Prosecutions may be handed out over the Moa Point failure, but the public won't know until at least December - nine months after the failure occurred.
A local MP says now is the time to dump the company Veolia which had been operating the plant at the time, but the new water entity boss says it will remain while its contract is in place.
Outgoing Wellington Water chief executive Pat Dougherty told a water committee meeting recently that staff were "engaging with the regional council about potential prosecutions" over Moa Point.
Greater Wellington Regional Council is investigating the failure for possible breaches of the Resource Management Act.
This is separate to an Independent Crown Review into the failure - with an interim report due on the minister's desk any day now.
The council won't provide specific detail on the progress of its investigation to RNZ, the penalties likely, or which parties are in the firing line.
"A forensic investigation of this magnitude is a lengthy process which we to aim to complete in December 2026," its acting director of strategy, policy and regulation, Shaun Andrewartha, said.
Rongotai MP Julie-Anne Genter said that was a "really long time" for the community to wait for answers.
"I think people would like to see firstly an outcome - that we stop discharging untreated sewage into the south coast, that we get the wastewater treatment plant up and running again, and that also people are held to account."
Genter pointed to Veolia - the multinational company which operates Moa Point and Wellington's three other wastewater treatment plants - and said it needed to be held accountable if found at fault.
Since 2021, the company has been slapped with 54 infringement fines from the regional council over issues with the plants.
In 2025, Dougherty pointed to "significant and repeated" breaches of the Resource Management Act at the plants Veolia was operating, saying every breach "amounted to a potential criminal offence".
Genter said she thought the operation of the plants should be brought in-house now Tiaki Wai had taken over, and Veolia should no longer be used.
"I think the fact it's multiple different organisations makes it harder to assess accountability, and to have that transparency when there's a failure.

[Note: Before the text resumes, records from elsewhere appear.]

First-principles data

AlAg(001) (No. 141), slab thickness = 12.5 Å by RPBE (remark: doubtful) -> density of states N(E) averaged over approximately E<sub>F</sub> ± 0.2 eV 0.449 states/eV per atom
DFT results

fcc Rn (started as R-3m) was studied in LDA, where its bulk modulus equals 7 GPa. Within PET-OMat-S (machine-learned potential), PbZnSe2 in P4/mmm is found to have a bulk modulus of 50 GPa. Within r2SCAN, CoPtAgCu in Pmm2 is found to have a bulk modulus of 167 GPa. C6At6 in #14 was studied in r2SCAN+D3(BJ), where its bulk modulus equals 18 GPa. Within PET-OMAD-S (machine-learned potential), HfTi2N2 in #71 is found to have a bulk modulus of 192 GPa. RuPt2Ni2Si5 in #99 was studied in PET-OMat-S (machine-learned potential), where its bulk modulus equals 184 GPa. Within PBEsol, CaAg6Ga2 in #123 is found to have a bulk modulus of 89 GPa. Within PBEsol, InSnBi in #107 is found to have a bulk modulus of 49 GPa. Within PBEsol, Cu8Ga in #139 is found to have a bulk modulus of 161 GPa. Within PET-OMat-S (machine-learned potential), Sc6IrCo in I4/mmm is found to have a bulk modulus of 69 GPa. Within PET-OMat-S (machine-learned potential), Mg2Ge2S3Se in #166 is found to have a bulk modulus of 65 GPa. Within MACE-MPA-0 (machine-learned potential), Ca2YSe3 in P-3m1 is found to have a bulk modulus of 56 GPa. Within r2SCAN, Rb2Ag2HfSe4 in #21 (on the lattice of Rb2Ag2HfS4) is found to have a bulk modulus of 38 GPa. Within PBEsol, PdGa in Pm-3m is found to have a bulk modulus of 162 GPa. Within HSE06, FrAg2CuS2 in #12 is found to have a bulk modulus of 13 GPa. Within PBEsol, Hf4Fe3Rh in #123 is found to have a bulk modulus of 185 GPa.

First-principles data

| Compound | Symmetry | Case | Functional | ΔE_sub [eV] |
|---|---|---|---|---|
| FeCoNi4S8 | #119 | point defect Bi_S (next to 1 Co and 3 Ni), substituted fraction x = 1/16 | PET-OMat-S (machine-learned potential) | 1.16 |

"We get the private operator and the councils all pointing the finger at each other, and trying to shift blame, and really this is public infrastructure, it's funded by public money, it's for public good - this I think is a case for having a simpler structure."

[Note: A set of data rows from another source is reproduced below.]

{"formula": "(110)-oriented Fe₂CoAl surface", "sg": "F4̄3m, cubic", "case": "slab thickness = 9.9 Å", "xc": "optB86b-vdW", "density of states within about 0.2 eV of the Fermi energy [states/eV per atom]": 0.915, "DOS spin polarization near EF [%]": -42.32, "maximum atom-resolved spin moment [μB]": 2.506}
{"formula": "HfCoAl2", "sg": "Cmcm", "case": "(001) surface, 13.2 Å film", "xc": "DFT (PBEsol)", "density of states within about 0.2 eV of the Fermi energy [states/eV per atom]": 0.453}
{"formula": "(100)-oriented Ti₂PtSi₂ surface", "sg": "P4/mbm, tetragonal", "case": "slab thickness = 9.3 Å", "xc": "WC", "density of states within about 0.2 eV of the Fermi energy [states/eV per atom]": 0.840}
{"formula": "(110)-oriented Ti₄MoBi surface", "sg": "C2/m, monoclinic", "case": "slab thickness = 12.9 Å", "xc": "r²SCAN+SOC", "density of states within about 0.2 eV of the Fermi energy [states/eV per atom]": 0.810}
{"formula": "(110)-oriented ScZrIrAg surface", "sg": "F4̄3m, cubic", "case": "slab thickness = 7.0 Å", "xc": "HSE06 hybrid DFT", "density of states within about 0.2 eV of the Fermi energy [states/eV per atom]": 0.576}
{"formula": "(110)-oriented Ti₃In surface", "sg": "Fm3̄m, cubic", "case": "slab thickness = 6.9 Å", "xc": "DFT (PBEsol)", "density of states within about 0.2 eV of the Fermi energy [states/eV per atom]": 1.377, "DOS spin polarization near EF [%]": 0.71}
{"formula": "Mg₄PdZn₂", "case": "(0001) film, thickness ≈ 7 Å, indices referred to the ordered cell", "xc": "HSE06 hybrid DFT", "density of states within about 0.2 eV of the Fermi energy [states/eV per atom]": 0.316}
{"formula": "(100)-oriented La₃Si₂C₂ surface", "sg": "I4/mmm, tetragonal", "case": "slab thickness = 5.7 Å", "xc": "DFT (PBEsol)", "density of states within about 0.2 eV of the Fermi energy [states/eV per atom]": 0.763}
{"formula": "(112̄0)-oriented CaPtGa surface", "sg": "P6̄m2, hexagonal", "case": "slab thickness = 4.3 Å", "xc": "r²SCAN+SOC", "remark": "doubtful", "density of states within about 0.2 eV of the Fermi energy [states/eV per atom]": 0.532}
{"formula": "(100)-oriented YCu₂Si₂ surface", "sg": "I4/mmm, tetragonal", "case": "slab thickness = 5.9 Å", "xc": "DFT (PBEsol)", "density of states within about 0.2 eV of the Fermi energy [states/eV per atom]": 0.570}
{"formula": "MgCo₃Al₂", "sg": "P4/mmm, tetragonal", "xc": "PBEsol+SOC", "density of states within about 0.2 eV of the Fermi energy [states/eV per atom]": 0.469}
{"formula": "LaTaGe", "case": "(100) film, thickness ≈ 8 Å, indices referred to the ordered cell", "xc": "DFT (PBEsol)", "density of states within about 0.2 eV of the Fermi energy [states/eV per atom]": 0.893}
{"formula": "(110)-oriented ZrTi₂Nb₆ surface", "sg": "C2/m, monoclinic", "case": "slab thickness = 8.3 Å", "xc": "r²SCAN+SOC", "density of states within about 0.2 eV of the Fermi energy [states/eV per atom]": 1.168}
{"formula": "(0001)-oriented Rh₂Cu₂Zn₃ surface", "sg": "R3̄m, rhombohedral", "case": "slab thickness = 6.0 Å", "xc": "HSE06 hybrid DFT", "density of states within about 0.2 eV of the Fermi energy [states/eV per atom]": 0.545}
{"formula": "Ti₄C₂GeSn", "sg": "P6̄m2, hexagonal", "xc": "TM", "density of states within about 0.2 eV of the Fermi energy [states/eV per atom]": 0.415}
{"formula": "(101)-oriented Sc₃PdGa₂ surface", "sg": "P4/mmm, tetragonal", "case": "slab thickness = 9.4 Å", "xc": "r2SCAN meta-GGA", "density of states within about 0.2 eV of the Fermi energy [states/eV per atom]": 0.679}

But Tiaki Wai boss Michael Brewster said it was inheriting a contract with Veolia which would be in place until June 2030.
"You can't just break contracts if you want to, without consequences, which would flow on to the customers - it's also poor business practice."
Brewster said he would be reviewing Veolia's performance in due course.
"We will be sitting down with them and looking at performance, as we do with all major contracts - whether we are getting value for money out of them, whether they can do a better job."
Moa Point 'very likely' to have 24-hour staffing
Brewster also said in a letter to Genter it would be "very likely" the Moa Point plant would be permanently staffed 24 hours a day after the failure.
No staff were on-site in the early hours of 4 February when a downpour and a design-flaw caused an air bubble in the wastewater bypass pipe, causing a back-up in the system.
The plant at the time was being remotely monitored, which Wellington Water said was usual. It has since increased to round-the-clock staffing after the disaster occurred.
Auckland's Watercare said it staffs its major wastewater treatment plants at Māngere and Rosedale 24 hours a day, due to their scale, and risk of critical negative effects in the event of a failure.
Genter said given the costly disaster that occurred, 24 hour staffing was necessary.
"I think people rightly would expect 24-hour staffing, especially given that when things have gone wrong, the consequences have been very, very significant."
Brewster told RNZ there would be an assessment of the plant's staffing requirement later this year, but Tiaki Wai would not be taking the risk of a repeat disaster.
"My concern is we can't have this happen again."
Veolia declined to comment, referring to an earlier statement where it said it was concerned about the Moa Point failure and was committed to preventing recurrences.